The Sensex has gained 1,431.57 points or 8.23 percent in 2012-13 fiscal.
Mumbai: The BSE benchmark Sensex closed the 2012-13 financial year on a positive note with the index on Thursday jumping by 131.24 points to one-week high of 18,835.77 helped by heavy buying in ICICI Bank, Infosys, L&T, ITC and ONGC shares, amid settlement of monthly derivative contracts.
After opening flat, the 30-share Sensex hit a new four-month low of 18,568.43 in the first hour of trade on weak Asian sentiments on concerns over the European debt crisis.
A wave of buying in metal, capital goods, consumer durables and PSUs during last half hour of trade helped Sensex end at 18,835.77, a rise of 131.24 points or 0.7 percent. This is its highest closing since 18,884.19 on March 20.
The CNX Nifty of NSE also improved further by 40.95 points or 0.73 percent at 5,682.55.
Banking counters from Sensex like ICICI Bank, HDFC Bank and SBI notched handsome gains between 1.04-2.37 percent and contributed almost 65 points to the Sensex kitty.
Other index component like Infosys, ITC, L&T, ONGC, TCS, Gail and CIL were also in demand. Tata Steel, Sterlite Ind and Hindalco gained in 2-4 percent range.
"Metal stocks have seen a big fall over the last few months And today, the sector witnessed smart buying. Such type of interest also shows that the market may be expecting revival of demand for metals over the coming months," said Milan Bavishi, Head Research, Inventure Growth and Securities.
Brokers attributed late recovery in share prices to frantic short-covering by on the last day of derivative contracts. Bucking the trend, RIL continued its losing streak for yet another session and lost 1.24 percent. Tata Motors shed 2.16 percent and Bharti Airtel declined by 1.77 percent.
Buying was seen in second-line stocks with the S&P BSE-Midcap and S&P BSE-Smallcap indices outperforming Sensex, gaining 1.46 percent and 1.32 percent respectively.
The Sensex has gained 1,431.57 points or 8.23 percent in 2012-13 fiscal. The BSE and NSE will remain closed on Friday, March 29, on account of "Good Friday".
Asian stocks closed lower on concern Europe's debt crisis is deepening and after pending US home sales fell, damping earnings prospects for Asian exporters. Key benchmark indices in China, Hong Kong, Japan, Singapore and Taiwan ended down between 0.15-2.82 percent.

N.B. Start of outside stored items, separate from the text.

# Values estimated by a neural network for real and hypothetical materials

P4/nmm AgLaOS(001)/C2/m Al$_{2}$O$_{3}$(100) heterojunction by ML-r²SCAN+rVV10 with HSE06 band edges -> barrier height for holes going from AgLaOS to Al$_{2}$O$_{3}$ 3.56 eV
R-3c AlF3(0001) on F-43m ZnTe(111)B, fit 2 by ML-r²SCAN+rVV10 with HSE06 band edges -> barrier height for holes going from AlF$_{3}$ to ZnTe -6.69 eV
P2$_{1}$/m HfS$_{3}$(001)/F$\bar{4}$3m ZnTe(110) heterojunction by ML-r²SCAN+rVV10 with HSE06 band edges -> barrier height for holes going from HfS$_{3}$ to ZnTe -1.27 eV
F$\bar{4}$3m ZnS(110)/Fd$\bar{3}$m Ge(100) heterojunction by ML-r²SCAN+rVV10 with HSE06 band edges -> barrier height for holes going from ZnS to Ge -2.02 eV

compound & symmetry & system & theory & remark & result \\
\hline
WSe₂ (0001)/ZnO (10-10) interface & - & - & ML-r2SCAN+rVV10 with HSE06 band edges & - & valence band discontinuity ΔE_v (positive if higher in WSe₂) 1.4 eV \\
YAg (100)/MgSe₂ (100) contact & - & - & ML-r2SCAN+rVV10 with HSE06 band edges & this method failed a lab check & barrier height Φ_Bn 0.9 eV \\
amorphous lanthanum strontium tellurium oxide (Sr/(La+Sr+Te) = 0.43, Te/(La+Sr+Te) = 0.07) & - & - & ML-r2SCAN+rVV10 & a learned potential made the glass & density 5.4 g cm⁻³ \\
HfRuLa intermetallic & No. 129 & - & ML-PBEsol & - & ρ(300 K) 48 μΩ cm \\
Cs₅Hg₂Bi₅ intermetallic & No. 12 & (101) facet & ML-r2SCAN+rVV10 & - & E_surf 0.3 J m⁻² \\
P-6m2 WN(0001) on I-42m Zr3GeO8(001) & - & - & ML-r2SCAN+rVV10 & this method failed a lab check & work of separation per unit area 3.2 J m⁻² \\
Sn₂Ag₃Si₃P₆ & No. 217 & substitutional O on the P site (O_P) & ML-HSE06 & further charges may be stable & ε(+/0) − E_v 0.2 eV \\
AuPdAgSiSe₄ & No. 45 & Pd self-interstitial (Pdᵢ), at the chemical potential limit most favorable to the defect & ML-r2SCAN+rVV10 with HSE06 band edges & further charges may be stable & midgap formation energy 1.0 eV \\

Crystal, Space group, Case, Method, Remark, Result
K2MnAs4O12, No. 14, -, ML-r²SCAN+U, -, CBM effective mass 0.53 mₑ
LaOs2/InAlAs2(001) contact, -, -, ML-r²SCAN with HSE06 band edges, this method failed a lab check, electron barrier height 0.17 eV
Ru3InO6, Cmmm, -, ML-r2SCAN meta-GGA, -, free-carrier plasma frequency 2.10 eV
1L bismuth selenide supported on palladium(111), -, -, ML-r²SCAN+rVV10 with HSE06 band edges, this method failed a lab check, electron barrier height -0.49 eV
Ru3Cd/hafnium oxide gate stack, -, -, ML-r2SCAN meta-GGA, a learned potential made the glass, unrelaxed work of separation 1.02 J/m2
copper, No. 225, dilute Ni solute, ML-r2SCAN meta-GGA, -, E_sol relative to the pure solute element 0.08 eV
Ta0.8Zr0.2O2.4 in contact with gallium nitride, -, -, ML-r²SCAN with hybrid band edges, a learned potential made the glass; this method failed a lab check, Ec(Ta0.8Zr0.2O2.4) - Ec(GaN) 1.29 eV
Hf7CoMo14C15, No. 11, -, ML-r2SCAN meta-GGA, -, ρ(300 K) 79 μΩ-cm
LaGa0.5Lu0.5O3/SrSnO3 on SrTiO3(001), -, -, an ML model of a dielectric-dependent hybrid + SOC, this method failed a lab check, Ec(SrSnO3) - Ec(LaGa0.5Lu0.5O3) -3.05 eV
amorphous Ti20.2Si17.2O38.2N24.4, -, -, ML-r²SCAN with HSE06's shift, a learned potential made the glass; this method failed a lab check, predicted optical band gap (Tauc) 3.34 eV
Gd3U2HfN6, No. 107, -, ML-r2SCAN meta-GGA, -, predicted electronic band gap 0.00 eV
Tl2CuAsO4, P21, -, ML-r²SCAN+U, without LO-TO splitting, ω_max(Γ) 823 cm-1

Machine-learning estimates for materials that may not exist

| formula | symmetry | system | theory | remark | result |
|---|---|---|---|---|---|
| Hf2CuRhSi4 | Amm2 | - | ML-DFT-r2SCAN | - | elastic tensor component C66 101.2 GPa |
| La-Au-Cd compound LaAu3Cd7 | R-3c, no. 167 | - | ML-DFT-r2SCAN | - | predicted electronic band gap Eg with SOC included 0.00 eV |
| SnBa2Se3F2 | Pnma, no. 62 | - | ML-r2SCAN shifted to the HSE06 gap | - | long-wavelength Δn 0.115 |
| yttrium chloride (YCl3) | P63/m, no. 176 | - | ML-r2SCAN shifted to the HSE06 gap | - | direct absorption onset at α = 1 μm⁻¹ 6.05 eV |
| silver gold phosphide (AgAuP3) | C2/m, no. 12 | - | ML-DFT-r2SCAN | - | elastic tensor component C44 24.0 GPa |
| MnCoRhAuH4 | I-4m2 | - | ML-DFT-r2SCAN | - | largest atom-resolved magnetic moment 3.67 Bohr magnetons |
| Al2GaScCa4O10 | P21/c, no. 14 | 300 K | ML-DFT-r2SCAN | - | median mean free path of heat-carrying phonons 23.6 nm |
| Rb6In2Fe3RhO12 | P-3m1 | - | ML-DFT-r2SCAN | - | electron mass m* in the basal (ab) plane 4.0 mₑ |
| C2TiNiN | P4/mmm, no. 123 | - | ML-DFT-r2SCAN | - | ratio of bulk modulus to shear modulus 2.10 |
| Sc4B6O15 | P2/m | Y on Sc's site, in the growth that favours it most | ML-r2SCAN with HSE06 band edges | further charges may be stable | defect formation energy of the -1 charge state for EF at the valence band edge 6.27 eV |
| CLu2O4 | Pnma, no. 62 | - | ML-DFT-r2SCAN | - | predicted change in the smallest direct energy gap per unit volumetric strain 1.52 eV |
| Ba2Zn4Al3Sn | P-4m2 | - | ML-DFT-r2SCAN | - | elastic tensor component C11 92 GPa |
| Ba3Ca2Ge2 | C2/m | - | ML-DFT-r2SCAN | - | square root of the mean-square Fermi velocity 2.40 ×10⁵ m/s |
| UMg2K2O2S4 | P-1, no. 2 | - | ML-DFT-r2SCAN | - | width of the widest forbidden frequency range between phonon bands 177 cm⁻¹ |
| vanadium ruthenium phosphide (VRu2P) | P4/mmm, no. 123 | - | ML-DFT-r2SCAN | - | solar absorptance αs (opaque) 40.5 % |
| MnCuGa2 | P-3 | - | ML-DFT-r2SCAN | - | interband contribution to ε2 at 2 eV 25.4 |
| mercury bromide (HgBr) | I4/mmm, no. 139 | - | ML-r2SCAN+rVV10 shifted to the HSE06 gap | - | long-wavelength Δn 0.70 |
| CaMg(CO3)2 | R-3 | Ni on Mg's site, in the growth that favours it most | ML-r2SCAN with HSE06 band edges | further charges may be stable | defect formation energy of the +2 charge state for EF at the valence band edge -1.58 eV |
| Ni2Si9B36N | Cm, no. 8 | - | ML-DFT-r2SCAN | - | Poisson's ratio (μ) 0.192 |
| hexagonal MoS2(0001) with a hexagonal Ti(0001) overlayer | - | - | ML-r2SCAN+rVV10 | - | potential step due to the interface dipole -0.25 eV |
| body-centered tetragonal In(101)/rhombohedral Fe2O3(0001) interface | - | - | ML-r2SCAN+rVV10 with HSE06 band edges | this method failed a lab check | Schottky barrier to the valence band 2.33 eV |
| Sr-Bi-Ag-Zn compound Sr2BiAg4Zn3 | P-4m2, no. 115 | - | ML-DFT-r2SCAN | - | plasma frequency along the direction where it is lowest 2.59 eV |
| Ca3Ti2Be3Cl4O8 | Cm | - | ML-DFT-r2SCAN | - | sound velocity vT (shear mode) 3.58 km/s |
| nickel vanadium oxide (NiV2O6) | P-31m, no. 162 | - | ML-r2SCAN+U shifted to the HSE06 gap | - | no(589 nm) 3.44 |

South Korean stocks finished flat.
However, Europe was trading slightly better in early trade after reports of unexpected rise in German retail sale data. Germany's DAX was quoting up by 0.05 percent and the UK's FTSE by 0.10 percent. France's CAC was flat.
Moving to the domestic market, 19 scrips of the 30-share Sensex pack ended higher while 11 finished with losses.
Major gainers from the Sensex pack were Gail India (5.02 percent), Hindalco Ind (3.98 percent), ONGC (2.92 percent), Sterlite Ind (2.91 percent), HDFC Bank (2.70 percent), CIL (2.62 percent), ICICI Bank (2.37 percent), L&T (2.09 percent), Tata Steel (1.99 percent), Tata Power (1.74 percent), Infosys (1.25 percent) and SBI (1.04 percent).
However, Tata Motors dropped by 2.16 percent, followed by Hero MotoCorp (1.95 percent), Bharti Airtel (1.77 percent), HUL (1.34 percent), RIL (1.24 percent) and Maruti Suzuki (1.04 percent).
Among the sectoral indices, the S&P BSE-Metal rose by 2.69 percent, followed by S&P BSE-CG (2.17 percent), S&P BSE-CD (1.89 percent), S&P BSE-PSU (1.76 percent), S&P Bankex (1.66 percent), S&P BSE-IT (1.14 percent), S&P BSE-Realty (1.11 percent) and S&P BSE-Power (1.04 percent) and S&P BSE-Teck (1.03 percent).
Commenting on Nifty outlook, Rakesh Goel, Senior VP, Bonanza Portfolio said: "If in coming week, Nifty sustains above 5700, further recovery is likely. In coming week, 5700 shall be crucial deciding level in near term, and index is likely to witness further buying above this level."
Total market breadth turned higher as 1,625 stocks ended higher while 1,149 closed lower. Total turnover shot up to Rs 3,099.92 crore from Rs 1,661.57 crore on Tuesday.
Meanwhile, FIIs injected Rs 538.27 crore on Tuesday, as per provisional data with stock exchanges.